According to the text on troubleshooting ETL issues, how many data files are transformed in the example ETL pipeline?

Top of EXTRACTED TEXT

If you’re a data scientist, at one point in your career you’ll have to troubleshoot ETL issues. If you’re new to ETL troubleshooting and unclear on the best place to start, these are the common causes of issues I’ve encountered as a data engineer and how to deal with them.
1. Is all the source data available?
A typical ETL job loads source data either from raw files or extracts data from another system into a staging table. In the example ETL pipeline below, three data files are transformed, loaded into a staging table, and finally aggregated into a final table. A common issue for ETL failures is missing data files for the latest day’s run.
How to handle this:
If the data comes from an external source, check with the provider and confirm if the files are running late. If the data is internal such as application events or the company website activity, confirm with the team responsible if there were issues that could’ve caused delayed or missing data. Once you get the missing data your ETL issue is resolved. If data is delayed, you may need to manually rerun the ETL once the data becomes available.

2. Did the upstream ETL dependencies finish running?
You’ll likely be alerted to an ETL issue when a database table is missing data for the latest day. If this is an aggregate table most likely you’ll have multiple jobs that need to complete before this table is updated.
How to handle this:
Find the ETL pipeline responsible for updating the table. Using the example ETL pipeline shown above, work backward from the aggregate table to the staging table and confirm each step finished successfully. Check if the data files for the latest day are available if you didn’t already verify this in step one. Once you’ve identified the stage that failed, rerun from that point to confirm the tables are updated downstream.
3. Were the data files loaded into the database completely?
Occasionally data is not completely loaded into the database for reasons I can’t fathom 😫 .
How to handle this:
In these cases, compare the record count of the raw files versus the staging table to verify if the data is incomplete. I normally run this check when the row count between yesterday and today’s data changes more than the average percentage historically. A rerun of the ETL pipeline from the beginning to reload the raw files should fix the issue.
4. Does the data file contain unexpected values?
If a rerun of the ETL continues to fail, it’s time to examine the log to verify if it’s the same error message as the original failure or a new one. If you’re lucky, the log file may indicate which row number or field in the file caused the loading error into the database.
How to handle this:
The most common unexpected values I’ve encountered are characters in a numeric field, non-ASCII characters, and field values that exceed the field length defined in the table schema. How you deal with the bad data depends on your database and the tools available but these are a few options.
For non-ASCII characters, you can delete the bad rows from the raw file or remove them from the files with terminal commands and rerun the ETL job.
For data exceeding the field length, you can alter the table schema to increase the field length if you have database admin privileges.
For characters in a numeric field, you can either increase the maximum number of rows to skip because of bad data or create a new staging table with a character instead of a numeric field to clean or filter the bad data before loading.
5. Is the data file incomplete?
Check if the row count for the data file is similar to past files. If it’s lower than expected, the data may be incomplete for that day. This can happen due to outages where events stopped emitting to the backend or scheduled system maintenance.
How to handle this:
Check with the data provider to confirm if the data is truly missing or a new file needs to be sent with all the data. If a new file needs to be sent, rerun the ETL after the data is updated.
6. Does the data file contain the expected format?

Bottom of EXTRACTED TEXT
Top of DATA SEGMENT

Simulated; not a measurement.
{"material": "amorphous SiO₂/largely crystalline HfO₂ with an oxide layer of 50% Dy and 50% V", "family": "dipole layers between amorphous silica and largely crystalline hafnia", "design": {"dopant": "Dy", "codopant": "V", "share": 50}, "added_cations_1e14_per_cm2": {"Dy": 3.63, "V": 3.63}, "method": "Learned potentials made this structure. NEP89 quenched the two films, and PET-MAD relaxed them, and then, with every mass set to 25 u, melted the middle of the stack at 5000 K, held it at 3200 K for 4.5 ps, cooled it to 1400 K in 9 ps and then to 100 K, and relaxed it. r²SCAN in our DFT code at 500 eV (PAW, Γ point, dipole correction) then relaxed it for up to 12 steps, towards 0.12 eV/Å. Atoms tagged 0 stayed where the potentials put them, and those tagged 2 moved as one body. The undoped stacks' and crystalline oxides' values were calculated beforehand in our DFT code, with the same PAW files. A threshold shift is the vacuum step of a blank, which is the same stack with a layer of HfO₂, less this stack's. The learned potential is poor for open 4f shells, so it melted Y in place of Dy, and only the DFT relaxation tells the two apart. There Dy is trivalent, with its 4f electrons held in the core, so their levels are left out of the gap.", "check_against_measurements": "This method missed its check: for six elements, differences between mean shifts were 0.32 V off, where 0.25 was allowed and predicting no change gives 0.44. That supports a large change's direction, and not its size. The other quantities are unchecked. Measured with Dy alone, in other stacks: about −0.25 V from a 1 nm cap, of which an unknown share reached the interface (Van Elshocht et al., Journal of Vacuum Science and Technology B 27, 209, 2009). No measured shift was compared for V.", "limits": "There is no silicon channel, gate metal or fixed charge, and the layer was put at the interface by hand. The potentials have no explicit long-range electrostatics. PET-MAD's energies favour large dipoles more than r²SCAN's do, so it probably exaggerates differences between layers. The slab's free faces can set its gap. The melt's height is fixed by an assumed volume for each oxide, which the added thickness mostly repeats.", "note": "This is one small glass. Its step scatters from glass to glass by 0.6 to 1.2 V, depending on the layer, so only the mean of many is a prediction. A state's shares are as our DFT code divides it among the atoms, and another division would give other shares.", "caution": "Some of these results are doubtful; see the notes after them.", "zero_of_the_shifts": "The blank only adds HfO₂ to HfO₂, which should shift nothing, yet its vacuum step lies 0.26 ± 0.05 V from that of the stack with no layer, for an unknown cause. So the zero of these shifts is unsure by about that much, and those from the blank were mostly more negative than the measured ones.", "threshold_shift_of_all_cells_V": {"mean": -0.297, "standard_error": 0.083, "cells": 126, "mean_from_the_stack_with_no_layer": -0.037}, "r2SCAN": {"vacuum_step_hafnia_less_silica_eV": -2.021, "slab_gap_eV": 2.284, "highest_filled_state_shares": {"O": 0.95, "Si": 0.03, "Hf": 0.0, "V": 0.0, "Dy": 0.01}, "lowest_empty_state_shares": {"O": 0.23, "Si": 0.0, "Hf": 0.03, "V": 0.72, "Dy": 0.01}, "threshold_shift_V": 0.244, "largest_force_left_eV_per_angstrom": 0.099, "dopants": {"Dy": {"effective_coordination_number": 5.78, "oxygen_bond_angstrom": 2.273, "share_of_its_oxygens_on_Si": 0.32, "share_of_its_oxygens_on_Hf": 0.53}, "V": {"effective_coordination_number": 4.04, "oxygen_bond_angstrom": 1.724, "share_of_its_oxygens_on_Si": 0.0, "share_of_its_oxygens_on_Hf": 0.71}}, "Si_O_Si_bridges": 45, "oxygens_on_one_Si": 6, "O_O_bonds": 0}, "structure_from_the_learned_potentials": {"cell_angstrom": [10.5, 10.5, 30.0], "elements": "O O Si O Si Si Si O O O O Si O O O O O O O Si O Si O Si O Si Si O O Si O Si O O O O O Si O O Si O Si Si O O Si O O O O Si Si O O O Si O Si O O O O O O O O Si O Si Si O O O O O Hf O O Hf Hf Hf O O Hf O O O O O Hf O O Hf Hf Hf Hf O O O O O Hf O Hf O O O Hf O O O O O O O Hf Hf Hf Hf Hf O Hf Hf O O O O O O Hf O O Hf O O O Hf O O Hf O O O O V O V O O Dy V O O Dy O O O Dy V O O O O O O Dy O", "tags": "101011100100100101101010100100100100001110111010000001001110011101100010112121111111211222211212121111211221211222221111112121111111211112211111111111111111111111111111", "positions_angstrom": [[3.708, 1.331, 9.99], [4.858, 1.587, 7.632], [5.065, 6.993, 9.519], [4.294, 5.002, 6.71], [10.254, 1.088, 10.686], [3.4, 1.574, 11.568], [9.802, 8.033, 11.578], [9.667, 4.363, 6.114], [8.791, 8.791, 8.258], [10.185, 1.262, 12.268], [9.619, 6.216, 7.778], [8.195, 3.984, 6.735], [4.18, 6.235, 10.656], [8.882, 0.385, 5.163], [7.023, 5.058, 6.379], [9.821, 2.565, 10.059], [2.601, 3.229, 5.898], [2.864, 0.147, 12.228], [4.95, 1.958, 12.156], [2.325, 1.642, 5.999], [9.856, 6.796, 12.636], [7.65, 1.052, 6.009], [0.439, 9.068, 12.111], [9.894, 7.629, 8.514], [2.655, 8.33, 11.102], [5.708, 5.776, 6.967], [1.197, 8.036, 6.238], [9.757, 4.2, 12.531], [0.794, 8.129, 7.836], [0.125, 5.529, 6.684], [5.984, 8.168, 10.228], [8.999, 10.402, 8.263], [2.305, 1.253, 7.602], [1.16, 0.255, 10.326], [0.942, 1.291, 5.256], [7.701, 0.554, 7.561], [5.988, 5.991, 8.554], [3.509, 1.893, 8.509], [6.572, 0.0, 11.646], [8.33, 8.631, 11.521], [3.031, 6.825, 11.665], [0.524, 9.231, 5.386], [6.728, 8.852, 11.554], [1.792, 9.684, 11.425], [7.086, 2.113, 10.182], [8.339, 3.732, 8.332], [0.333, 5.525, 12.649], [3.242, 3.494, 8.518], [4.696, 9.592, 7.075], [5.389, 7.23, 6.305], [7.774, 2.646, 5.956], [4.857, 0.524, 6.374], [4.173, 8.086, 6.983], [7.965, 4.42, 10.78], [3.883, 7.493, 8.476], [3.593, 0.827, 5.39], [8.316, 3.165, 9.812], [1.014, 4.922, 13.965], [8.07, 4.2, 12.38], [1.544, 5.079, 7.344], [6.196, 0.616, 5.475], [7.395, 5.366, 13.215], [2.352, 2.7, 11.935], [10.14, 7.454, 10.098], [0.556, 6.672, 5.617], [9.162, 0.209, 9.834], [1.629, 5.92, 11.692], [10.387, 0.167, 5.743], [2.803, 8.039, 6.122], [2.924, 4.26, 7.114], [6.523, 1.624, 11.632], [10.269, 0.291, 7.353], [5.081, 2.784, 21.606], [8.512, 1.036, 22.069], [6.11, 4.548, 23.013], [3.258, 4.301, 16.697], [1.835, 6.294, 23.99], [4.997, 6.288, 21.609], [5.114, 1.916, 18.876], [1.274, 6.42, 20.493], [4.649, 10.496, 19.036], [9.038, 9.58, 17.089], [3.72, 6.759, 13.144], [8.476, 8.017, 22.063], [9.52, 1.045, 23.768], [10.476, 5.312, 16.663], [9.999, 2.808, 18.883], [6.108, 1.047, 23.02], [8.306, 2.795, 24.115], [3.165, 8.046, 23.952], [6.998, 6.3, 22.395], [7.758, 9.868, 20.442], [2.935, 7.891, 20.299], [1.835, 9.791, 23.994], [4.047, 8.033, 22.049], [6.999, 2.796, 22.396], [1.678, 2.731, 20.158], [8.304, 6.29, 24.11], [7.777, 4.807, 18.284], [8.111, 8.066, 18.244], [0.52, 1.063, 20.563], [0.607, 4.392, 20.627], [9.522, 4.546, 23.755], [10.353, 8.102, 16.682], [9.592, 2.18, 16.913], [3.161, 1.043, 23.941], [0.084, 2.788, 23.052], [5.141, 7.909, 15.48], [6.998, 9.797, 22.398], [8.535, 4.668, 21.962], [2.54, 6.189, 22.129], [8.304, 9.791, 24.121], [0.083, 6.293, 23.054], [0.082, 9.791, 23.063], [6.108, 8.047, 23.022], [0.795, 4.541, 24.828], [4.108, 4.525, 22.105], [4.085, 1.078, 22.147], [4.29, 3.683, 18.416], [9.095, 4.404, 19.954], [6.571, 6.828, 18.584], [9.799, 6.31, 19.742], [9.52, 8.046, 23.764], [9.036, 8.187, 20.083], [3.163, 4.547, 23.94], [1.624, 6.57, 18.522], [3.119, 0.934, 20.295], [2.581, 9.77, 22.12], [2.888, 3.019, 14.539], [5.86, 3.479, 16.699], [5.913, 6.496, 14.035], [5.054, 9.863, 21.283], [0.795, 1.046, 24.837], [8.982, 1.034, 19.991], [6.914, 5.958, 15.998], [3.729, 1.602, 16.366], [0.477, 8.222, 20.893], [1.834, 2.792, 23.988], [0.794, 8.04, 24.835], [7.316, 6.53, 20.363], [1.632, 9.801, 20.151], [3.341, 4.239, 20.138], [2.332, 2.702, 18.276], [2.577, 2.754, 22.112], [4.918, 5.691, 18.307], [7.256, 4.433, 16.656], [5.361, 8.358, 18.915], [0.766, 6.685, 16.938], [8.372, 0.906, 18.03], [7.333, 2.682, 12.697], [3.531, 7.57, 17.974], [5.841, 9.547, 15.641], [7.53, 9.306, 15.785], [5.565, 0.303, 14.542], [5.059, 2.507, 14.59], [5.018, 4.722, 14.29], [5.3, 10.15, 17.12], [9.873, 0.489, 15.997], [0.833, 2.622, 13.464], [2.526, 2.721, 16.326], [2.268, 6.948, 16.082], [10.114, 9.719, 19.071], [0.816, 2.55, 15.891], [6.198, 8.084, 12.857], [8.394, 3.396, 15.861], [2.834, 9.702, 18.481], [2.971, 5.361, 14.692], [7.844, 2.771, 20.446]]}, "structure_after_r2SCAN": {"cell_angstrom": [10.5, 10.5, 30.0], "elements": "O O Si O Si Si Si O O O O Si O O O O O O O Si O Si O Si O Si Si O O Si O Si O O O O O Si O O Si O Si Si O O Si O O O O Si Si O O O Si O Si O O O O O O O O Si O Si Si O O O O O Hf O O Hf Hf Hf O O Hf O O O O O Hf O O Hf Hf Hf Hf O O O O O Hf O Hf O O O Hf O O O O O O O Hf Hf Hf Hf Hf O Hf Hf O O O O O O Hf O O Hf O O O Hf O O Hf O O O O V O V O O Dy V O O Dy O O O Dy V O O O O O O Dy O", "tags": "101011100100100101101010100100100100001110111010000001001110011101100010112121111111211222211212121111211221211222221111112121111111211112211111111111111111111111111111", "positions_angstrom": [[3.697, 1.307, 9.984], [4.858, 1.587, 7.632], [5.058, 6.975, 9.511], [4.294, 5.002, 6.71], [10.249, 1.051, 10.68], [3.393, 1.534, 11.558], [9.802, 7.984, 11.582], [9.667, 4.363, 6.114], [8.791, 8.791, 8.258], [10.176, 1.219, 12.26], [9.619, 6.216, 7.778], [8.195, 3.984, 6.735], [4.176, 6.193, 10.631], [8.882, 0.385, 5.163], [7.023, 5.058, 6.379], [9.823, 2.531, 10.048], [2.601, 3.229, 5.898], [2.844, 0.119, 12.229], [4.951, 1.884, 12.151], [2.325, 1.642, 5.999], [9.858, 6.727, 12.62], [7.65, 1.052, 6.009], [0.441, 9.009, 12.133], [9.894, 7.629, 8.514], [2.667, 8.285, 11.146], [5.708, 5.776, 6.967], [1.197, 8.036, 6.238], [9.769, 4.124, 12.501], [0.794, 8.129, 7.836], [0.125, 5.529, 6.684], [5.971, 8.136, 10.24], [8.999, 10.402, 8.263], [2.305, 1.253, 7.602], [1.145, 0.193, 10.33], [0.942, 1.291, 5.256], [7.701, 0.554, 7.561], [5.988, 5.991, 8.554], [3.509, 1.893, 8.509], [6.568, -0.061, 11.644], [8.33, 8.584, 11.534], [3.037, 6.762, 11.658], [0.524, 9.231, 5.386], [6.728, 8.792, 11.562], [1.782, 9.634, 11.435], [7.085, 2.068, 10.169], [8.339, 3.732, 8.332], [0.337, 5.458, 12.617], [3.242, 3.494, 8.518], [4.696, 9.592, 7.075], [5.389, 7.23, 6.305], [7.774, 2.646, 5.956], [4.857, 0.524, 6.374], [4.173, 8.086, 6.983], [7.953, 4.367, 10.781], [3.883, 7.493, 8.476], [3.593, 0.827, 5.39], [8.316, 3.126, 9.796], [1.018, 4.852, 13.932], [8.085, 4.116, 12.37], [1.544, 5.079, 7.344], [6.196, 0.616, 5.475], [7.436, 5.277, 13.227], [2.353, 2.666, 11.927], [10.149, 7.436, 10.096], [0.556, 6.672, 5.617], [9.149, 0.189, 9.836], [1.632, 5.864, 11.669], [10.387, 0.167, 5.743], [2.803, 8.039, 6.122], [2.924, 4.26, 7.114], [6.528, 1.558, 11.614], [10.269, 0.291, 7.353], [5.132, 2.539, 21.585], [8.553, 0.798, 22.045], [6.152, 4.305, 22.987], [3.294, 4.103, 16.661], [1.877, 6.052, 23.964], [5.045, 6.041, 21.589], [5.138, 1.7, 18.824], [1.319, 6.173, 20.482], [4.696, 10.273, 19.007], [9.092, 9.358, 17.072], [3.739, 6.639, 13.128], [8.521, 7.777, 22.043], [9.562, 0.803, 23.742], [10.544, 5.058, 16.64], [10.06, 2.566, 18.853], [6.15, 0.805, 22.995], [8.348, 2.553, 24.089], [3.207, 7.803, 23.926], [7.04, 6.058, 22.369], [7.806, 9.63, 20.424], [2.989, 7.626, 20.266], [1.878, 9.549, 23.968], [4.093, 7.789, 22.023], [7.041, 2.554, 22.37], [1.75, 2.489, 20.123], [8.346, 6.047, 24.084], [7.815, 4.572, 18.267], [8.173, 7.839, 18.227], [0.577, 0.828, 20.544], [0.658, 4.135, 20.617], [9.564, 4.304, 23.729], [10.379, 7.846, 16.659], [9.63, 1.958, 16.898], [3.203, 0.801, 23.915], [0.126, 2.545, 23.026], [5.187, 7.741, 15.493], [7.041, 9.555, 22.372], [8.577, 4.437, 21.932], [2.591, 5.943, 22.109], [8.346, 9.549, 24.095], [0.125, 6.051, 23.028], [0.124, 9.549, 23.037], [6.15, 7.805, 22.996], [0.838, 4.298, 24.802], [4.155, 4.282, 22.086], [4.128, 0.839, 22.126], [4.336, 3.47, 18.361], [9.16, 4.154, 19.934], [6.617, 6.624, 18.552], [9.846, 6.059, 19.746], [9.563, 7.803, 23.738], [9.086, 7.94, 20.068], [3.205, 4.305, 23.914], [1.65, 6.337, 18.509], [3.166, 0.7, 20.27], [2.626, 9.525, 22.093], [2.907, 2.908, 14.503], [5.889, 3.295, 16.664], [5.933, 6.38, 14.018], [5.101, 9.616, 21.266], [0.837, 0.803, 24.811], [9.043, 0.792, 19.974], [6.972, 5.77, 15.996], [3.726, 1.389, 16.253], [0.529, 7.976, 20.889], [1.876, 2.55, 23.962], [0.836, 7.798, 24.809], [7.349, 6.338, 20.336], [1.675, 9.554, 20.131], [3.398, 3.986, 20.107], [2.387, 2.482, 18.22], [2.628, 2.511, 22.09], [4.957, 5.488, 18.288], [7.303, 4.232, 16.629], [5.417, 8.155, 18.87], [0.809, 6.447, 16.923], [8.416, 0.67, 18.016], [7.339, 2.603, 12.688], [3.572, 7.332, 17.96], [5.876, 9.392, 15.613], [7.567, 9.163, 15.77], [5.594, 0.153, 14.528], [5.073, 2.374, 14.568], [5.064, 4.596, 14.292], [5.326, 9.983, 17.092], [9.987, 0.263, 16.032], [0.837, 2.57, 13.455], [2.538, 2.53, 16.284], [2.321, 6.736, 16.09], [10.167, 9.481, 19.061], [0.834, 2.38, 15.838], [6.217, 8.0, 12.865], [8.422, 3.17, 15.834], [2.886, 9.456, 18.474], [3.002, 5.21, 14.658], [7.903, 2.533, 20.428]]}, "notes_on_the_results": {"known_limit": "Where our DFT code holds a lanthanide's 4f shell in the core, it uses pslibrary's PAW files with an added f projector. That projector was set by agreement with VASP, so a repeat in VASP isn't wholly independent. "}, "run_times": ["melt and quench of 2 cells with the learned potential PET-MAD, 64 runs (168 atoms): 2,543 to 5,725 s each on 4 vCPUs (AMD EPYC, Intel Xeon).", "r²SCAN relaxation in our DFT code, 128 runs (168 atoms): 115 to 1,198 s each on 16 vCPUs (AMD EPYC, Intel Xeon).", "HSE06 single point in our DFT code, 4 runs (168 atoms): 693 to 1,513 s each on 16 vCPUs (AMD EPYC, Intel Xeon)."]}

Bottom of DATA SEGMENT

- **ANSWER FOR THIS EXERCISE**
Three data files.